The glaze can soften in storage. It still tastes great. For maximum crunch, add a fresh pinch of chili sugar after toasting.

Common Questions

Can I make these without a stand mixer?

Yes. Mix with a sturdy spoon until shaggy, then knead by hand for 8 to 10 minutes. The dough will feel firm and a little stubborn, like it is daring you to quit. Do not. It smooths out.

Do I have to boil bagels?

For a real bagel crust, yes. Boiling gelatinizes the outside so you get shine, chew, and that crisp edge. Skipping the boil gives you a bagel-shaped bread roll, which is still edible, but it is a different vibe.

Why use baking soda or barley malt in the boil?

Baking soda raises the alkalinity of the water, which boosts browning and helps you get that deep golden crust. Too much can push things toward a pretzel-ish flavor, so stick to the amount listed. Barley malt syrup adds classic bagel flavor and shine. If you have to choose one, keep the baking soda and use brown sugar or honey for sweetness.

My bagels came out flat. What happened?

Common culprits: over-proofing (they look puffy and fragile), weak gluten (not enough kneading), or shaping too loose. Aim for a tight ring and use the float test before boiling.

Can I adjust the heat level?

Absolutely. Use mild chili flakes for background warmth, or go bolder with cayenne in the glaze. If cooking for spice-sensitive people, keep the glaze sweet and offer hot honey on the side.

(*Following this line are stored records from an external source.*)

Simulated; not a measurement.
{"formula": "La2MnVO6", "space_group": "P2_1/c", "property": "a calculation that gave no result", "of": {"calculation": "magnetocrystalline anisotropy", "settings": {"functional": "r2SCAN", "self-consistent": false}}, "method": {"name": "magnetocrystalline anisotropy, for the crystal as relaxed in r²SCAN+U (U = 1.7 eV on Mn and 1 eV on V)", "program": "dft"}, "notes": ["The remaining notes are on the crystal's structure and ground state.", "In our tests on oxides, the gap in r²SCAN with a U missed measured ones by 0.5 eV on average, and was about as often too wide as too narrow.", "r²SCAN+U can choose the wrong magnetic order, or give one to a crystal that really has none."], "caution": "The crystal's structure or ground state is in some doubt; see the notes after the results.", "structure": {"cell": {"a": 5.586, "b": 5.614, "c": 9.73, "beta": 125.02}, "sites": [["La", "4e", 0.2559, 0.0416, 0.7485], ["Mn", "2a", 0, 0, 0], ["V", "2d", 0.5, 0, 0.5], ["O", "4e", 0.1749, 0.0207, 0.2598], ["O", "4e", 0.2614, 0.6969, 0.0438], ["O", "4e", 0.3537, 0.2248, 0.0466]], "relaxed_in": "r²SCAN+U (U = 1.7 eV on Mn and 1 eV on V)", "starting_structure": "a calculated one from the Materials Project"}, "ground_state": {"method": "r²SCAN+U", "program": "dft", "energy_above_hull_meV_per_atom": 0, "magnetic_order": "ferromagnetic", "kind_of_order_is_decided_in_this_method": false}, "notes_on_the_results": {"notes": ["The anisotropy is not settled, since the spins' response to spin–orbit coupling comes out unstable. An unstable response may be the method's fault, or the calculated collinear order may be no minimum.", "The remaining notes are on the crystal's structure and ground state.", "The magnetic order is undecided, since the lowest states are too close to rank with confidence.", "The gap depends on the order: in r²SCAN+U and on the same k-points, another state, with opposed spins and no net moment, has a gap that is 0.09 eV wider."]}, "run_times": {"this_calculation": ["r²SCAN single point with force-theorem magnetic anisotropy, stopped by an error, 3 runs (20 atoms, 75 k-points, spin-polarised): 47 s to 1.9 min each on 16 vCPUs (AMD EPYC), summing to 3.5 min."]}}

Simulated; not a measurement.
{"formula": "La2Ir4SnGe3", "space_group": "P-4m2", "property": "plasma frequency and Fermi velocity", "method": {"name": "r²SCAN", "program": "The DFT code and BoltzTraP2 26.3.1", "known_error": "In our tests on 28 metals, its plasma frequencies missed the measured ones by 13% in the median and were mostly too high, most of all in the magnets Fe and FeSn, at 1.7 and 2.6 times the measured."}, "notes": ["BoltzTraP2 interpolated the bands from 252 irreducible k-points. The sums over the Fermi surface are at 300 K, without spin–orbit coupling. The plasma frequency is Drude's, unscreened. All electrons are taken to have one mean free path λ, which isn't calculated. Correlations that make electrons heavier are left out."], "structure": {"cell": {"a": 4.305, "c": 10.477}, "sites": [["La", "2g", 0, 0.5, 0.2471], ["Ir", "1a", 0, 0, 0], ["Ir", "1b", 0.5, 0.5, 0], ["Ir", "2g", 0, 0.5, 0.641], ["Sn", "1c", 0.5, 0.5, 0.5], ["Ge", "1d", 0, 0, 0.5], ["Ge", "2g", 0, 0.5, 0.875]], "relaxed_in": "r²SCAN", "starting_structure": "a calculated one from the Alexandria database"}, "values": {"plasma_frequency_eV": 3.79, "rms_fermi_velocity_1e5_m_per_s": 4.79, "resistivity_times_mean_free_path_1e-16_ohm_m2": 17.4, "lowest_plasma_frequency_eV": 2.3, "highest_plasma_frequency_eV": 4.35, "resistivity_times_mean_free_path_along_best_axis_1e-16_ohm_m2": 13.5, "resistivity_times_mean_free_path_along_worst_axis_1e-16_ohm_m2": 41.7}, "ground_state": {"method": "r²SCAN", "program": "dft", "energy_above_hull_meV_per_atom": 23, "magnetic_order": "none"}, "notes_on_the_results": {"notes": ["The plasma frequency is 4.35 eV in the ab plane and 2.30 along c, with a root mean square of 3.79. On their own k-mesh, these sums have 0.47 states per eV and atom at the Fermi level.", "The resistivity times λ is 13.5 × 10⁻¹⁶ Ω m² in the ab plane and 41.7 along c, with a harmonic mean of 17.4."]}, "run_times": {"this_property": ["r²SCAN single point with band energies (10 atoms, 256 k-points, bands at 50 k-points): 37 s on 4 vCPUs (AMD EPYC).", "r²SCAN single point with band energies, 4 runs (10 atoms, 256 k-points): from 16 s (bands at 115 k-points) to 36 s (bands at 320 k-points) on 16 vCPUs (AMD EPYC), summing to 1.8 min.", "BoltzTraP2, band interpolation and Boltzmann transport, 3 runs (10 atoms, 7 bands): from 4 s (50 irreducible k-points) to 6 s (252 irreducible k-points) on 4 vCPUs (Intel Xeon), summing to 14 s.", "Together these used 32 vCPU-minutes."]}}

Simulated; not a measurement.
{"formula": "ScNb6Sn5", "space_group": "R-3m", "property": "plasma frequency and Fermi velocity", "method": {"name": "r²SCAN", "program": "The DFT code and BoltzTraP2 26.3.1", "known_error": "In our tests on 28 metals, its plasma frequencies missed the measured ones by 13% in the median and were mostly too high, most of all in the magnets Fe and FeSn, at 1.7 and 2.6 times the measured."}, "notes": ["BoltzTraP2 interpolated the bands from 2475 irreducible k-points. The sums over the Fermi surface are at 300 K, without spin–orbit coupling. The plasma frequency is Drude's, unscreened. All electrons are taken to have one mean free path λ, which isn't calculated. Correlations that make electrons heavier are left out."], "values": {"plasma_frequency_eV": 1.75, "rms_fermi_velocity_1e5_m_per_s": 2.53, "resistivity_times_mean_free_path_1e-16_ohm_m2": 45.9, "lowest_plasma_frequency_eV": 1.03, "highest_plasma_frequency_eV": 2.01, "resistivity_times_mean_free_path_along_best_axis_1e-16_ohm_m2": 36.5, "resistivity_times_mean_free_path_along_worst_axis_1e-16_ohm_m2": 94.3}, "structure": {"cell": {"a": 5.787, "c": 51.2}, "sites": [["Sc", "6c", 0, 0, 0.0899], ["Nb", "18h", 0.1617, 0.8383, 0.4739], ["Nb", "18h", 0.1663, 0.8337, 0.2863], ["Sn", "6c", 0, 0, 0.0314], ["Sn", "6c", 0, 0, 0.1464], ["Sn", "6c", 0, 0, 0.2397], ["Sn", "6c", 0, 0, 0.3333], ["Sn", "6c", 0, 0, 0.4264]], "relaxed_in": "r²SCAN", "starting_structure": "a guess, made by putting other elements into another crystal's structure, and relaxing or resizing it with learned potentials"}, "ground_state": {"method": "r²SCAN", "program": "dft", "energy_above_hull_meV_per_atom": 0, "magnetic_order": "none"}, "notes_on_the_results": {"notes": ["The plasma frequency is 2.01 eV in the ab plane and 1.03 along c, with a root mean square of 1.75. On their own k-mesh, these sums have 0.38 states per eV and atom at the Fermi level.", "The resistivity times λ is 36.5 × 10⁻¹⁶ Ω m² in the ab plane and 94.3 along c, with a harmonic mean of 45.9."]}, "run_times": {"this_property": ["r²SCAN single point with band energies, 14 runs (24 atoms, 98 k-points): from 20 s (bands at 21 k-points) to 4.2 min (bands at 825 k-points) on 16 vCPUs, summing to 32 min.", "BoltzTraP2, band interpolation and Boltzmann transport, 6 runs (24 atoms, 11 bands): from 4 s (21 irreducible k-points) to 58 s (2,475 irreducible k-points) on 4 vCPUs (AMD EPYC), summing to 85 s.", "Together these used 8.7 vCPU-hours."]}}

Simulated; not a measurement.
{"formula": "LaSi", "space_group": "Cmcm", "property": "Bader charges", "method": {"name": "r²SCAN, with Bader's analysis of the density", "program": "our DFT code", "known_error": "In our tests on over 100 crystals, our DFT code's and VASP's mean charges of an element differed by 0.01 e in the median, and by about 0.3 e at most, in perchlorates, where our DFT code's match a calculation with all the electrons."}, "notes": ["A Bader charge is not an oxidation state: in a salt it's usually smaller, and in an alloy it also counts how the atoms share the space.", "Our own script averages the atoms' charges, and gives any maximum of the density on a bond between two like atoms of a non-metal or metalloid to those atoms.", "Electrons between the atoms, as in an electride, count as an atom's unless the density has a maximum there."], "caution": "The crystal's structure or ground state is in some doubt; see the notes after the results.", "values": {"mean_charges_e": {"La": 1.22, "Si": -1.22}, "mean_basin_volumes_Å3": {"La": 25.2, "Si": 26.4}}, "structure": {"cell": {"a": 4.61, "b": 13.471, "c": 6.648}, "sites": [["La", "4c", 0, 0.0517, 0.25], ["La", "4c", 0, 0.7755, 0.25], ["Si", "8f", 0, 0.409, 0.0638]], "relaxed_in": "r²SCAN", "starting_structure": "a calculated one from the Materials Project"}, "ground_state": {"method": "r²SCAN", "program": "our DFT code", "energy_above_hull_meV_per_atom": 0, "magnetic_order": "ferromagnetic", "kind_of_order_is_decided_in_this_method": false}, "notes_on_the_results": {"notes": ["The remaining notes are on the crystal's structure and ground state.", "DFT often gives a metal weak moments that the real one lacks, so this one's may not be real."]}, "run_times": {"this_property": ["Our DFT code, r²SCAN single point with Bader charges, 2 runs (8 atoms, 432 k-points, spin-polarised): 15 to 25 s each on 16 vCPUs (AMD EPYC)."]}}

I have a soft spot for recipes that feel like a small flex but still fit into real life. Bagels are that for me. They look impressive, but once you do the boil-and-bake routine a couple times, it clicks. The sweet and spicy twist happened because I kept reaching for hot honey on everything, and one morning I thought, “What if the bagel did the talking first?” Now these are my go-to when I want to bring something to brunch that makes people pause mid-bite and do that quiet little nod like, okay, wow.